5) Pad the outside surfaces of helmets and shoulder pads; make mouthpieces mandatory; study the value of the face guard, and if it is truly a cause of spinal injury, prohibit its use.
6) Make some form of lightweight knee brace mandatory equipment (e.g., the eight-ounce plastic model used at Oklahoma State).
7) Outlaw strong chemical stimulants and institute urine or saliva tests as is necessary to ensure that players obey the rules against the use of drugs.
8) Monitor practices to make sure the techniques being taught are legal.
None of these recommendations would affect the esthetic qualities of the game. None would lessen its appeal. They would make life more difficult for coaches, and more costly for administrators, but if they saved half a dozen players from lives—spent in wheelchairs, they would be worth it.
Unless there are sweeping changes in the game, a storm of litigation is coming. The thunder is already being heard. Lawyers hang on every broken bone and torn tendon, watching for an opening. The rules and the environment in which the game is played can no longer be left to the whims of coaches and players, because they are at once the cause and the victims of the problem.

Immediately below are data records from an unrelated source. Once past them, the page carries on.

Simulation summary

* elementary step Ru(CO)* + * → Ru* + CO* on Ru(0001): rev-vdW-DF2 (remark: this method puts whole depositions too far uphill) reaction energy with each species adsorbed separately -0.19 eV
* fragmentation (CH3)2NNH2(a) → N(CH3)2(a) + NH2(a) on (10-11)-oriented ε-TaN with nitrogen termination: rev-vdW-DF2 (remark: not checked against measurements) reaction energy with each species adsorbed separately -3.23 eV
* dissociation of adsorbed H2O2 into 2 adsorbed OH on Rh(111): RPBE//rev-vdW-DF2 (remark: not checked against measurements) reaction energy with each species adsorbed separately -2.35 eV
* the reaction CH2CC* → CHCC* + H* on Si-terminated TaSi2(10-12): RPBE//rev-vdW-DF2 (remark: not checked against measurements; the surface itself rearranges) reaction energy with each species adsorbed separately -0.13 eV
* the reaction Mo(PhEt)2* + O* → Mo(PhEt)* + cyclo[C(CH2CH3)(O)CHCHCHCHCH]* on Mo(110), PhEt: ethylbenzene: optB88-vdW//rev-vdW-DF2 (remark: this method puts whole depositions too far uphill) reaction energy with each species adsorbed separately -1.36 eV
* Si(111) with one Br on each top Si atom, etch step (*Si)2SiBr2 → the surface without it + SiBr2(g) (SiBr2 leaving; once the site has reacted with 1 HBr), A = 1.15 nm² per surface cell: HSE06-D3(BJ)//r²SCAN+rVV10 (remark: r2SCAN+rVV10 missed its lab check on desorption; includes the strain of a crowded layer; other bonds change too) ΔE_rxn including desorption of the products 1.33 eV, product desorption energy 0.65 eV
* reaction NiCl2* + SiCl3* → NiCl* + SiCl4* on Ni-terminated δ-Ni2Si(100) (axes b < a < c): r²SCAN+rVV10//rev-vdW-DF2 (remark: this method puts whole depositions too far uphill) reaction energy with each species adsorbed separately 0.93 eV
* amorphous SiO2 surface bearing 4.1 OH groups per nm², reaction O-H* + Ru(EtCp)2 → O-Ru(EtCp)* + EtCpH (Ru(EtCp)2 = bis(ethylcyclopentadienyl)ruthenium) at a full inhibitor layer of pivalic acid (bound by tBuCOOH + OH* → C5H9O2* + H2O; 2.8 per nm²), less one molecule per cell,, slab cell with a surface area of 1.45 nm²: HSE06-D3(BJ)//r²SCAN+rVV10 (remark: not checked against measurements; one patch of a glass that a learned potential made; the slab has a lower form) energy change of reaction from isolated reactants to adsorbed products 0.72 eV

Simulation summary

gaseous OsOCl4⁻, doublet, anion of: tetrachlorooxoosmium by ωB97X-D3(BJ) => distance between Os and O 1.679 Å, shortest central atom–ligand distance d(Os–Cl) 2.256 Å, longest Os(center)–Cl(ligand) distance 2.358 Å, smallest ∠(Cl–Os–Cl) 88 deg, largest chlorine–osmium–chlorine bond angle 171 deg, smallest angle between Os–Cl and Os–O bonds at the same Os atom 94 deg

| compound | symmetry | system | method | remark | result |
|---|---|---|---|---|---|
| IrSn4 | P4/nbm | - | PET-OMAD-S (machine-learned potential) | - | lowest zone-center optical phonon frequency (negative if imaginary) 36.55 cm^-1 |
| AuIrHf₄ | P4/mmm, no. 123 | - | HSE06 hybrid DFT | - | density of states within about 0.2 eV of the Fermi energy 0.358 states/eV per atom |
| ZrBr2I2 | P-1 | neutral Br vacancy, 30-atom cell | PBE0 | doubtful | computed largest energy gap near the Fermi level 2.147 eV |
| CdAg₂SiSeTe₃ | Cm, no. 8 | (010) facet, 17.5 Å slab | r2SCAN+D3(BJ) | - | computed E_gap 1.0 eV |
| Ga8P5As3 | P1 | - | HSE06 hybrid DFT | - | computed largest energy gap near the Fermi level 2.088 eV; computed HOMO-LUMO gap 2.088 eV |
| Sc2GaAl5N8 | Cm | neutral Ga interstitial, 32-atom cell | r2SCAN meta-GGA | - | maximum host-atom displacement Δr_max 0.519 angstrom |
| BiInO₃ (bismuth indate) | Pnma, no. 62 | substitutional Tl on the In site (Tl_{In}), 12.5% Tl doping | HSE06 hybrid DFT | - | computed largest energy gap near the Fermi level 3.199 eV; computed HOMO-LUMO gap 3.199 eV |
| Zn₅CdMg₂O₈ | R3m, no. 160 | neutral Mg-on-Zn antisite defect (Mg_{Zn}) (site 2 of 5), supercell of 48 atoms | HSE06 hybrid DFT | - | computed largest energy gap near the Fermi level 1.824 eV; computed HOMO-LUMO gap 1.824 eV |
| ordered W₀.₂Mo₀.₈Ge₂ | Fmmm, no. 69 | - | SevenNet-l3i5 (machine-learned potential) | - | Hill shear modulus 70.31 GPa; aggregate Young's modulus Y (VRH) 185.3 GPa; ν_VRH 0.318; aggregate compressional wave velocity V_P 5.322 km/s; shear sound speed (polycrystalline) 2.751 km/s; Θ_D (elastic) 368.4 K |
| ZnPt₂Ge₂ | - | (112̄0) slab, ~9 Å thick, indexed on the ordered crystal's axes | HSE06 hybrid DFT | - | density of states within about 0.2 eV of the Fermi energy 0.212 states/eV per atom |
| PtNi2Si3 | R3m | - | SevenNet-l3i5 (machine-learned potential) | without LO-TO splitting | highest Γ-point phonon frequency 380 cm^-1 |
| V₂N (divanadium nitride) | P4₂/mnm, no. 136 | - | r2SCAN meta-GGA | - | density of states within about 0.4 eV of the Fermi energy 0.810 states/eV per atom |
| Sn₂MoNb₅ | P4̄m2, no. 115 | substitutional vanadium on the Nb site (site 1 of 2), 10% V doping | HSE06 hybrid DFT | - | density of states within about 0.4 eV of the Fermi energy 0.766 states/eV per atom |
| In₆AgBa | P4/mmm, no. 123 | substitutional Pt on the Ag site (Pt_{Ag}), substituted fraction x = 1/4 | r2SCAN meta-GGA | doubtful | substitution energy -1.3 eV |
| Cu₂Pd₅Ti | I4/mmm, no. 139 | - | EAM (force field) | - | volume 15 Å^3/atom |
| InAl2AsSb2 | Imm2 | (010) surface, 19.4 Å film | HSE06 hybrid DFT | - | electron affinity 4.1 eV |
| HCoOCl | P6₃mc, no. 186 | (112̄0) facet, 4.9 Å slab | r2SCAN meta-GGA | - | electron affinity 5.3 eV |
| Ni₄Zr₃Ge₂Si₂ | C2/m, no. 12 | neutral interstitial H (Hᵢ), 33-atom host supercell, chemical potentials taken from the elemental phases | HSE06 hybrid DFT | doubtful: it includes the strain energy of another functional's geometry | defect formation enthalpy ΔH_f 0.6 eV |
| In₂Ag₂GeO₆ | C2/m, no. 12 | - | r2SCAN meta-GGA | - | Θ_D (elastic) 300.1 K |
| SnYMg₁₄ | P6̄m2, no. 187 | neutral Y-on-Mg antisite defect (Y_{Mg}) (next to 10 Mg and 2 Y), 32-atom host supercell, chemical potentials taken from the elemental phases | optB88-vdW | doubtful: it includes the strain energy of another functional's geometry | defect formation enthalpy ΔH_f 0.2 eV |
| K₄IBrCl₂F₄ | Amm2, no. 38 | - | r2SCAN-L | - | m_h* (harmonic average over directions) 2.165 m_e |
| Ni₂TaS₃ | P2₁/m, no. 11 | free-standing 2D crystal, 1 layer thick | rev-vdW-DF2 | - | ΔH_f -0.7 eV per atom |
| Nb₂YLaO₈ | I4̄, no. 82 | - | r2SCAN meta-GGA | doubtful | m_h* (harmonic average over directions) 1.957 m_e |
| Ga₂Ge₂O₇ | P2₁/c, no. 14 | substitutional Bi on the Ge site (Bi_{Ge}), substituted fraction x = 1/8 | r2SCAN meta-GGA | - | net spin magnetic moment per cell 1 μ_B; largest single-site spin moment (m_max) 0.260 μ_B |
| Ni₅CoV₂ | I4/mmm, no. 139 | - | SevenNet-l3i5 (machine-learned potential) | - | volume 11 Å^3/atom |
| Al₃CuPt₂ | P4̄m2, no. 115 | substitutional Pb on the Al site (Pb_{Al}) (next to 4 Pt), substituted fraction x = 1/12 | r2SCAN meta-GGA | - | density of states within about 0.4 eV of the Fermi energy 0.377 states/eV per atom |
| IrCoGa2 | Fm-3m | neutral Ir-on-Co antisite, 32-atom cell | GGA-PBEsol | doubtful | net spin magnetic moment per cell 1.967 μ_B |
| Al₄RhIr₃ | I4/mmm, no. 139 | substitutional Ge on the Al site (Ge_{Al}), substituted fraction x = 1/16 | SG4 | doubtful: it includes the strain energy of another functional's geometry | substitution energy 2.0 eV |
| Mn3Rh | Pm-3m | (111) surface, 4.1 Å film | GGA-PBEsol | - | vacuum work function 5.1 eV |
| K3Ta2BiO9 | P-3m1 | W substituting for Ta, 1 in 4 | optB88-vdW | doubtful: the moment doesn't fit the electron count, so bands are partly filled on this k-mesh | computed largest energy gap near the Fermi level 0.618 eV; computed HOMO-LUMO gap 0.000 eV |
| Ni₆ScSi₆ | P6/mmm, no. 191 | - | HSE06 hybrid DFT | - | ΔH_f -0.6 eV per atom |
| Al₃Ga₃InSb₇ | P1, no. 1 | neutral Al-on-Sb antisite defect (Al_{Sb}) (site 1 of 7), supercell of 28 atoms | r2SCAN meta-GGA | - | computed largest energy gap near the Fermi level 0.357 eV; computed HOMO-LUMO gap 0.000 eV |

First-principles data

| Compound | Space group | Case | Theory | Remark | Result |
|---|---|---|---|---|---|
| adlayer of hfac on Ir(111) | - | 1.61 nm² cell, hfac: hexafluoroacetylacetonate | rev-vdW-DF2 | - | eΦ at an adsorbate coverage of 3.1 per nm² 6.09 eV; mean Bader partial charge summed over each adsorbate, at 3.1 adsorbates per square nanometer -0.73 e |
| pseudomorphic Pt/Al(110) | - | 3-ML overlayer | r2SCAN+rVV10 | the first layer mixes with or tears the substrate; a form with a torn or sheared substrate is lower | work function 5.55 eV; shortest distance between the first layer and substrate Al atoms 2.46 Å; net atomic charge from Bader analysis, per first-layer atom -2.02 e; abs(m_s) per atom in the topmost layer, Hirshfeld partitioning 0.00 μ_B; first moment of the top layer's d-projected DOS relative to E_F -2.21 eV |
| NiSi | Pnma | isolated [010] nanowire with a diameter of 1.65 nm, made, 60-atom Ni₃₀Si₃₀ repeat unit | PBEsol on rescaled r2SCAN geometries | this method missed its lab check on elements' work functions; partly reconstructed from the ideal cut | work function 4.63 eV |
| an adlayer of CH3O on Mo/N-terminated β-Mo2N(001) | - | 1.08 nm² cell | rev-vdW-DF2 | the surface itself rearranges; a forced packing, past saturation | eΦ at an adsorbate coverage of 12.0 per nm² 3.21 eV; mean Bader partial charge summed over each adsorbate, at 12.0 adsorbates per square nanometer -0.54 e; eΦ at an adsorbate coverage of 13.0 per nm² 3.14 eV; mean Bader partial charge summed over each adsorbate, at 13.0 adsorbates per square nanometer -0.56 e |
| pseudomorphic Pd/W(110) | - | 3-ML overlayer | r2SCAN+rVV10 | - | work function 5.21 eV; shortest distance between the first layer and substrate W atoms 2.68 Å; net atomic charge from Bader analysis, per first-layer atom -0.29 e; abs(m_s) per atom in the topmost layer, Hirshfeld partitioning 0.00 μ_B; first moment of the top layer's d-projected DOS relative to E_F -1.62 eV |
| H/RuAl(110) with 4.0 H atoms nm⁻² adsorbed on the originally clean surface | - | simulation cell with a 1.00 nm² cross-section parallel to the surface | r2SCAN+rVV10 | r2SCAN+rVV10's magnetism here may be an artefact; this method missed its lab check on level shifts | work function 4.81 eV; ΔWF vs. unmodified surface -0.02 eV |
| MoP | P6̄m2 | freestanding (0001) thin film (t = 1.75 nm), 11-atomic-layer slab, Mo termination on both surfaces, ordered F overlayer adsorbed on the upper one at a coverage of 5.5 atoms/nm² | r²SCAN | this method missed its lab check on elements' work functions | mean work function φ (upper and lower surfaces) 4.43 eV |
| initially bare Cu(111), after adsorbing 4.6 H per nm² | - | 0.66 nm² cell | rev-vdW-DF2//r2SCAN+rVV10 | r2SCAN+rVV10 missed its lab check on level shifts | work function 5.04 eV; ΔWF vs. unmodified surface -0.02 eV |
| CN-covered Si-terminated HfSi(210) surface (cell axes b < c < a) | - | 1.07 nm² of surface per periodic cell | rev-vdW-DF2 | at best metastable in rev-vdW-DF2; lies above a mixture of thinner and denser layers in rev-vdW-DF2 | eΦ at an adsorbate coverage of 8.4 per nm² 6.76 eV; mean Bader partial charge summed over each adsorbate, at 8.4 adsorbates per square nanometer -1.00 e |
| layer of I adatoms on Si-terminated PtSi (011) (axes b < a < c) | - | 1.58 nm² of surface per periodic cell | rev-vdW-DF2 | - | eΦ at an adsorbate coverage of 0.6 per nm² 5.08 eV; mean Bader partial charge summed over each adsorbate, at 0.6 adsorbates per square nanometer -0.43 e; eΦ at an adsorbate coverage of 2.5 per nm² 5.06 eV; mean Bader partial charge summed over each adsorbate, at 2.5 adsorbates per square nanometer -0.42 e; eΦ at an adsorbate coverage of 3.8 per nm² 5.04 eV; mean Bader partial charge summed over each adsorbate, at 3.8 adsorbates per square nanometer -0.42 e |
| Pt(111) bearing a layer of Pt adatoms | - | 1.29 nm² of surface per periodic cell | rev-vdW-DF2 | at best metastable in rev-vdW-DF2; lies above a mixture of thinner and denser layers in rev-vdW-DF2 | eΦ at an adsorbate coverage of 15.5 per nm² 5.74 eV; mean Bader partial charge summed over each adsorbate, at 15.5 adsorbates per square nanometer -0.04 e |
| layer of adsorbed N(CH₃)₂ on aluminum-terminated Al₃Ti (110) | - | 1.4 nm² of surface per periodic cell | rev-vdW-DF2 | - | eΦ at an adsorbate coverage of 2.9 per nm² 3.23 eV; mean Bader partial charge summed over each adsorbate, at 2.9 adsorbates per square nanometer -0.96 e; eΦ at an adsorbate coverage of 3.6 per nm² 3.06 eV; mean Bader partial charge summed over each adsorbate, at 3.6 adsorbates per square nanometer -0.95 e; eΦ at an adsorbate coverage of 4.3 per nm² 2.92 eV; mean Bader partial charge summed over each adsorbate, at 4.3 adsorbates per square nanometer -0.95 e |
| an adlayer of OH on Si-terminated Mo5Si3(110) | - | 1.01 nm² cell | rev-vdW-DF2 | - | eΦ at an adsorbate coverage of 13.9 per nm² 4.57 eV; mean Bader partial charge summed over each adsorbate, at 13.9 adsorbates per square nanometer -0.73 e |
| Co | P6₃/mmc | isolated [0001] nanowire with a diameter of 0.58 nm, made, 10 atoms/cell | PBEsol | this method missed its lab check on elements' work functions | work function 4.42 eV |
| clean Ag(111) surface after uptake of 1.2 Cl atoms/nm² | - | simulation cell with a 0.86 nm² cross-section parallel to the surface | RPBE//r2SCAN+rVV10 | r2SCAN+rVV10 missed its lab check on level shifts | work function 4.64 eV; ΔWF vs. unmodified surface 0.38 eV |
| RuSi | Pm3̄m | freestanding (110) thin film (t = 1.24 nm), 6 monolayers | RPBE on rescaled r2SCAN geometries | this method missed its lab check on elements' work functions | work function 4.79 eV |
| an adlayer of atomic Cl on Ni-terminated δ-Ni2Si(100) (axes b < a < c) | - | 1.05 nm² cell | rev-vdW-DF2 | the surface itself rearranges | eΦ at an adsorbate coverage of 9.6 per nm² 5.83 eV; mean Bader partial charge summed over each adsorbate, at 9.6 adsorbates per square nanometer -0.53 e |
| CuAl2 | I4/mcm | free-standing 0.99 nm thick (110) film, 9 atomic layers, both faces Al-terminated and cut 1.35 Å above the next Al layer | RPBE on rescaled r2SCAN geometries | this method missed its lab check on elements' work functions | work function 4.33 eV |
| pseudomorphic Ag/Ti(0001) | - | 3-ML overlayer | r2SCAN+rVV10 | the slab's magnetism may be an artefact | work function 4.42 eV; shortest distance between the first layer and substrate Ti atoms 2.88 Å; abs(m_s) per atom in the topmost layer, Hirshfeld partitioning 0.00 μ_B; first moment of the top layer's d-projected DOS relative to E_F -4.34 eV |
| single Bi atom on S-deficient freestanding monolayer 1T-TiS₂, one S atom removed from the top surface | - | adsorbed state reached from the upper face, periodic substrate layer of 47 atoms | r2SCAN+rVV10 | - | adatom-side work function 5.34 eV |
| atomic P adlayer on Si-terminated CoSi₂(111) | - | 1.12 nm² of surface per periodic cell | rev-vdW-DF2 | - | eΦ at an adsorbate coverage of 8.1 per nm² 5.23 eV; mean Bader partial charge summed over each adsorbate, at 8.1 adsorbates per square nanometer -0.39 e; eΦ at an adsorbate coverage of 10.8 per nm² 5.17 eV; mean Bader partial charge summed over each adsorbate, at 10.8 adsorbates per square nanometer -0.31 e; eΦ at an adsorbate coverage of 13.5 per nm² 4.95 eV; mean Bader partial charge summed over each adsorbate, at 13.5 adsorbates per square nanometer -0.20 e |
| Ta | Im-3m | free-standing 1.24 nm diameter [111] nanowire, 19 atoms per repeat | r²SCAN | this method missed its lab check on elements' work functions; magnetic here, unlike the bulk, perhaps spuriously | work function 4.27 eV |
| pseudomorphic Co/Ag(100) | - | overlayer coverage Θ = 1 monolayer | r2SCAN+rVV10 | - | work function 4.35 eV; shortest distance between the first layer and substrate Ag atoms 2.68 Å; net atomic charge from Bader analysis, per first-layer atom 0.15 e; abs(m_s) per atom in the topmost layer, Hirshfeld partitioning 2.00 μ_B; first moment of the top layer's d-projected DOS relative to E_F -1.12 eV |
| Al | Fm-3m | free-standing 1.84 nm thick (111) film, 8 atomic layers | r²SCAN | this method missed its lab check on elements' work functions | work function 4.14 eV |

Q: What does r²SCAN+rVV10 with HSE06 band edges give for a film of F-43m InAs(110) on Pnma LaYO₃(001)?
A: The valence band offset of InAs with respect to LaYO₃ is 2.13 eV and the conduction band offset of InAs with respect to LaYO₃ is -3.94 eV.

"There are a lot of enemies of football now," says Dr. Donald Cooper. "They're frothing at the mouth because of all the litigation and all the problems. They think it's so good because they're finally going to get the game. We've got a professor in the philosophy department who hates the game, hates the coaches, hates the players—and he's with those who see this as a golden opportunity: don't improve football, eliminate it.